We reverse. We respectfully disagree with the District Court’s assessment of the motion for leave to intervene. Under Fed. R.Civ.P. 24(a)(2), a timely motion for leave to intervene “shall” be granted “when the applicant claims an interest relating to the property or transaction which is the subject of the action and he is so situated that the disposition of the action may as a practical matter impair or impede his ability to protect that interest, unless the applicant’s interest is adequately represented by existing parties.” We believe that the criteria of the rule have been met in this case.
As representatives of the classroom teachers in the three districts, appellants have an interest in the existing agreements, which they themselves have negotiated with the districts involved, and in the continued viability of these agreements. One of the remedies being considered by the District Court is consolidation, the effect of which would be to terminate the independent existence of the three school districts presently functioning in Pulaski County and substitute in their place a new, single, consolidated district. Those who have a contract with existing entities have an interest in the continued existence of those entities. It may be true that the successor school district (assuming consolidation is ultimately ordered) will choose to bargain collectively with the appellant organizations, but there can be no assurance of that fact. In addition, even if a successor district does agree to bargain collectively with appellants, there is no assurance that whatever contract will then be agreed on will be as favorable to appellants’ members as the present agreements are.

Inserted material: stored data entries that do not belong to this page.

Simulation summary

- BiFe<sub>2</sub>ScO<sub>6</sub> (space group R3, No. 146): r²SCAN+U and HSE06 maximum TSM electromechanical coupling k² 2.6 %, highest transverse thin-film piezoelectric coefficient e<sub>31</sub>,f 0.58 C m⁻², energy-harvesting figure of merit FOM_max 1.2 GPa
- BiScCr<sub>2</sub>O<sub>6</sub> (space group R3, No. 146): r²SCAN+U and HSE06 maximum TSM electromechanical coupling k² 3.8 %, highest transverse thin-film piezoelectric coefficient e<sub>31</sub>,f 0.95 C m⁻², energy-harvesting figure of merit FOM_max 4.3 GPa
- MgInGaSe<sub>4</sub> (space group I-4, No. 82): r²SCAN+rVV10 and r²SCAN maximum TSM electromechanical coupling k² 2.3 %, highest transverse thin-film piezoelectric coefficient e<sub>31</sub>,f 0.23 C m⁻², energy-harvesting figure of merit FOM_max 0.62 GPa
- Sr2Cu2TeSF2 (space group P4mm): r²SCAN maximum TSM electromechanical coupling k² 0.1 %, highest transverse thin-film piezoelectric coefficient e<sub>31</sub>,f 0.02 C m⁻², energy-harvesting figure of merit FOM_max 0 GPa
- chalcopyrite MgGeP<sub>2</sub>: r²SCAN maximum TSM electromechanical coupling k² 0.5 %, highest transverse thin-film piezoelectric coefficient e<sub>31</sub>,f 0.19 C m⁻², energy-harvesting figure of merit FOM_max 0.4 GPa
- spinel CuAl<sub>5</sub>S<sub>8</sub>: r²SCAN maximum TSM electromechanical coupling k² 0.0 %, highest transverse thin-film piezoelectric coefficient e<sub>31</sub>,f 0.06 C m⁻², energy-harvesting figure of merit FOM_max 0.03 GPa
- PdGeS (space group Pca2<sub>1</sub>, No. 29): r²SCAN maximum TSM electromechanical coupling k² 0.6 %, highest transverse thin-film piezoelectric coefficient e<sub>31</sub>,f 0.63 C m⁻², energy-harvesting figure of merit FOM_max 1.4 GPa
- GeSe<sub>2</sub> (space group Fdd2, No. 43): r²SCAN+rVV10 and r²SCAN maximum TSM electromechanical coupling k² 0.4 %, highest transverse thin-film piezoelectric coefficient e<sub>31</sub>,f 0.13 C m⁻², energy-harvesting figure of merit FOM_max 0.3 GPa
- Na<sub>2</sub>MgSiO<sub>4</sub> (space group Pc, No. 7): r²SCAN maximum TSM electromechanical coupling k² 17.9 %, highest transverse thin-film piezoelectric coefficient e<sub>31</sub>,f 0.89 C m⁻², energy-harvesting figure of merit FOM_max 14.0 GPa
- GeSiO<sub>4</sub> (space group I-4, No. 82): r²SCAN maximum TSM electromechanical coupling k² 4.0 %, highest transverse thin-film piezoelectric coefficient e<sub>31</sub>,f 0.33 C m⁻², energy-harvesting figure of merit FOM_max 2.7 GPa
- PtF<sub>4</sub> (space group Fdd2, No. 43): r²SCAN maximum TSM electromechanical coupling k² 1.4 %, highest transverse thin-film piezoelectric coefficient e<sub>31</sub>,f 0.15 C m⁻², energy-harvesting figure of merit FOM_max 0.7 GPa
- Ca<sub>2</sub>CdP<sub>2</sub> (space group Cmc2<sub>1</sub>, No. 36): r²SCAN maximum TSM electromechanical coupling k² 6.8 %, highest transverse thin-film piezoelectric coefficient e<sub>31</sub>,f 0.80 C m⁻², energy-harvesting figure of merit FOM_max 4.1 GPa
- Na<sub>4</sub>Ga<sub>3</sub>Ge<sub>3</sub>O<sub>12</sub>I sodalite: r²SCAN maximum TSM electromechanical coupling k² 3.8 %, highest transverse thin-film piezoelectric coefficient e<sub>31</sub>,f 0.25 C m⁻², energy-harvesting figure of merit FOM_max 1.2 GPa
- Li2EuGeS4 (space group I-42m): r²SCAN and HSE06 maximum TSM electromechanical coupling k² 1.9 %, highest transverse thin-film piezoelectric coefficient e<sub>31</sub>,f 0.42 C m⁻², energy-harvesting figure of merit FOM_max 2.0 GPa
- In<sub>5</sub>As<sub>3</sub>Se<sub>3</sub> (space group Pmm2, No. 25): r²SCAN+rVV10 and r²SCAN maximum TSM electromechanical coupling k² 2.5 %, highest transverse thin-film piezoelectric coefficient e<sub>31</sub>,f 0.22 C m⁻², energy-harvesting figure of merit FOM_max 0.5 GPa
- Ca<sub>3</sub>C<sub>3</sub>Se (space group P-6m2, No. 187): r²SCAN maximum TSM electromechanical coupling k² 14.3 %, highest transverse thin-film piezoelectric coefficient e<sub>31</sub>,f 1.06 C m⁻², energy-harvesting figure of merit FOM_max 9.9 GPa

Simulation summary

* ordered Sr₀.₂Ca₀.₈S (C2/m), (100) slab, film 5.8 angstroms in thickness: PET-MAD-S 1.6 (machine-learned potential) surface energy 1.38 J/m²
* Sr3Zn8Ga3 (C2/m), neutral B interstitial, 28-atom cell: GGA-PBEsol density of states within about 0.4 eV of the Fermi level 0.413 states/eV per atom
* Au₆Ag₂Zn₃ (C2/m), (100) slab, film 9.2 angstroms in thickness: optB88-vdW calculated band gap 0.00 eV
* Hf4ZrSe10 (C2/m), sheet, 2 layers: r²SCAN ionization energy 5.85 eV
Simulation summary

Q: What does r²SCAN+rVV10 give for K4S6SiSn [P1]?
A: The hole mass (at 5° from [11−1]) is 4.1 m_e, the hole mass (at 17° from [1−11]) is 10 m_e and the hole mass (at 7° from [1−1−1]) is 14 m_e.

Task: estimate the DFT (r2SCAN) result for Ca2Cu2Mg [C2/c].
Answer: elastic constant (C44) 18.3 GPa, elastic constant (C55) 24.4 GPa, elastic constant (C66) 18.4 GPa, elastic constant (C15) -8.2 GPa, elastic constant (C25) -1.3 GPa and elastic constant (C35) 3.9 GPa

Q: What does DFT (r2SCAN) give for Sr2MgPt [Cmcm]?
A: The resistivity times mean free path along worst axis is 26.4 ×10⁻¹⁶ Ω m².

Task: estimate the r²SCAN+U result for CaCsF6Pu [Imma].
Answer: other spins edge below the valence band top 4.31 eV and other spins edge above the conduction band bottom 0.39 eV

Task: estimate the DFT (r2SCAN) result for Rh3Pd [P4/mmm].
Answer: volume 14.0 Å³/atom

Task: estimate the r²SCAN+rVV10 result for BiGaIn3 [P2_1/m].
Answer: band centre from the Fermi level (filled shells, Ga 4p) -3.93 eV, electrons per atom (filled shells, Bi 6s) 1.8, band centre from the Fermi level (filled shells, Bi 6s) -10.63 eV, electrons per atom (filled shells, Bi 6p) 3.1 and band centre from the Fermi level (filled shells, Bi 6p) -2.79 eV

Task: estimate the r²SCAN+rVV10 result for CsCuSe2TeZr [Cmcm].
Answer: field gradient Vzz (Cs) -7.47 ×10²¹ V/m², field gradient's asymmetry (Cs) 0.63, quadrupole coupling size (Cs) 0.620 MHz, highest NQR line (Cs) 0.127 MHz, field gradient Vzz (Cu) -0.64 ×10²¹ V/m² and field gradient's asymmetry (Cu) 0.05

Q: What does DFT (r2SCAN) give for AuSn4Zn2 [R-3m]?
A: The reflectance (450 nm) is 73 %, the reflectance (550 nm) is 76 %, the reflectance (633 nm) is 79 % and the reflectance (650 nm) is 79 %.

GGA-PBEsol gives Hf2ZrInC (P4/mmm) a V/N of 18.1 Å³ per atom.

In experiments on Ca3 O8 P2 (phase not stated), the refractive index is 1.629 (at 589 nm). GGA-PBEsol gives Ca3 O8 P2 (C2/m) (remark: doubtful: it relaxed to a cell whose proportions differ from the given one's by over 8%) a lowest optical phonon frequency at Γ (imaginary shown as negative) of -67.46 cm-1, a mean high-frequency relative permittivity of 3.290 and a zero-frequency electronic refractive index (directional average) of 1.814.

Measurements on Ni3Fe (Pm-3m) find an ordered moment of 2.97 μB (Cu3Au type, for Fe, ordered, neutron diffraction). LDA predicts that L12 Ni$_{3}$Fe has a N(E) within ~0.2 eV of E$_{F}$ of 0.717 states/eV per atom, a ⟨v$_{F}$⟩ of 3.083 10⁵ m/s, a spin polarization ratio near the Fermi energy of -57.49 % and a largest atomic spin magnetic moment of 3.010 μB.

AFQMC predicts that B2Al2NP3 (C2) has an atomisation energy per atom of 4.797 eV atom⁻¹.

r²SCAN predicts that Mo1 Ta4 Ti1 (C2/m) ([100] axis strained uniaxially by -0.75%) has a N(E) within ~0.2 eV of E$_{F}$ of 1.219 states/eV per atom, a strain energy of 0.546 meV/atom and a uniaxial stress (tension positive) of -1.335 GPa.

GGA-PBEsol predicts that SrLa2Zn3 (P4/mmm) has a V/N of 26.1 Å³ per atom.

HSE gives Ag1 Al1 La1 Y1 (P4mm) (in the unit cell of LaYAgZn) a computed bandgap of 0.00 eV.

HSE gives Sr3Ga2As4 (C2/m) a N(E) within ~0.2 eV of E$_{F}$ of 0.036 states/eV per atom.

LDA gives Ag2 Cd1 Ge1 S2 Te2 (Fmm2) a lowest optical phonon frequency at Γ (imaginary shown as negative) of 16.17 cm-1.

GGA-PBEsol predicts that Ba2 Li2 S5 Zr1 (C2/m) (ε$_{biax}$ = +0.5% in the (001) plane) has a computed smallest direct gap of 1.179 eV.

r2SCAN+rVV10 gives FeCr2S4 (C2/m) (at 12 GPa) a N(E) within ~0.2 eV of E$_{F}$ of 0.481 states/eV per atom.

r²SCAN gives β-MoGe$_{2}$ (I4/mmm) ([100] axis strained uniaxially by -1.2%) a lowest optical phonon frequency at Γ (imaginary shown as negative) of 190.3 cm-1.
First-principles data

With DFT-r2SCAN, we obtain for AgCuIn₄ (I422) a density of states within about 0.2 eV of the Fermi level of 0.395 states/eV per atom.

Calculations on InGaS₂Te (Imm2) with DFT-HSE06 yield a computed smallest direct gap of 2.696 eV.

Calculations on AlInGa4As6 (Cm) with DFT-PBEsol yield a mean electron effective mass of 0.03 electron masses.

Calculations on a neutral Cd vacancy in wurtzite CdSe (P63mc) (36-atom cell, Cd-rich) with LAK (remark: doubtful: it includes the strain energy of another functional's geometry) yield a formation energy of 3.92 eV.

Calculations on an In substitutional on Ga (In(Ga)) in GaAlPAs (Pmm2) (on 1 of 8 sublattice sites) with DFT (LDA) yield a computed widest gap near the Fermi level of 1.141 eV and a computed gap between filled and empty levels of 1.141 eV.

With PET-OMat-S (machine-learned potential), we obtain for a Sc substitutional on Hf (Sc(Hf)) in Cu3Au-type HfIr₃ (on 1 of 8 sublattice sites) a substitution energy of 0.79 eV.

With RPBE, we obtain for the (100) surface of TiAl2 (Cmmm) (9.8 Å film) a density of states within about 0.2 eV of the Fermi level of 0.674 states/eV per atom.

Calculations on an ultrathin sheet of Sb₂STe₂ (R3m) (3 layers thick) with PBE+D3(BJ) (remark: doubtful) yield an electron affinity of 3.94 eV.

With DFT-PBEsol, we obtain for a neutral Ge-on-Si antisite in zinc-blende SiGe (F-43m) (32-atom cell, Si-rich) (remark: doubtful) a formation energy of -0.09 eV.

With SCAN, we obtain for an ultrathin sheet of SnBiSbTe₄ (R3m) (2 layers thick) an ionization potential of 4.88 eV.

Calculations on GeSc₂SeTe₃ (Imm2) with DFT-PBE yield a lattice constant a of 5.810 Å, a lattice constant b of 5.888 Å, a lattice constant c of 11.50 Å, a density of 5.270 g/cm³, a mean distance to the nearest neighbour of 2.780 Å and a shortest distance between two atoms of 2.578 Å.

Calculations on Al₂GaP₃ (Cmc2₁) with DFT-PBE yield a density of 2.873 g/cm³, a mean distance to the nearest neighbour of 2.380 Å, a lattice constant a of 11.65 Å, a lattice constant b of 6.727 Å, a lattice constant c of 6.387 Å and a mean distance from Ga to its 4 nearest neighbours of 2.388 Å.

In this situation, we think appellants qualify for intervention as of right. The rule does not require, after all, that appellants demonstrate to a certainty that their interests will be impaired in the ongoing action. It requires only that they show that the disposition of the action “may as a practical matter” impair their interests. We are satisfied that this demonstration has been fully made.
The rule also requires that the motion for leave to intervene be timely, and that no existing party be an adequate representative of the interests intervenors seek to assert. Both of these requirements are met. The motion for leave to intervene was made promptly, and at the time contemplated by our order of December 29, 1983, in the previous appeal. The three school districts which are the principal existing parties are employers. They can hardly be expected to litigate with the interests of their employees uppermost in their minds. The burden resting on intervenors to show that their interests are not adequately represented by existing parties is a “minimal” one, Securities & Exchange Comm’n v. Flight Transportation Corp., 699 F.2d 943, 948 (8th Cir.1983), citing Trbovich v. United Mine Workers, 404 U.S. 528, 538 n. 10, 92 S.Ct. 630, 636 n. 10, 30 L.Ed.2d 686 (1972). This burden has been more than met here.
Reversed and remanded with instructions.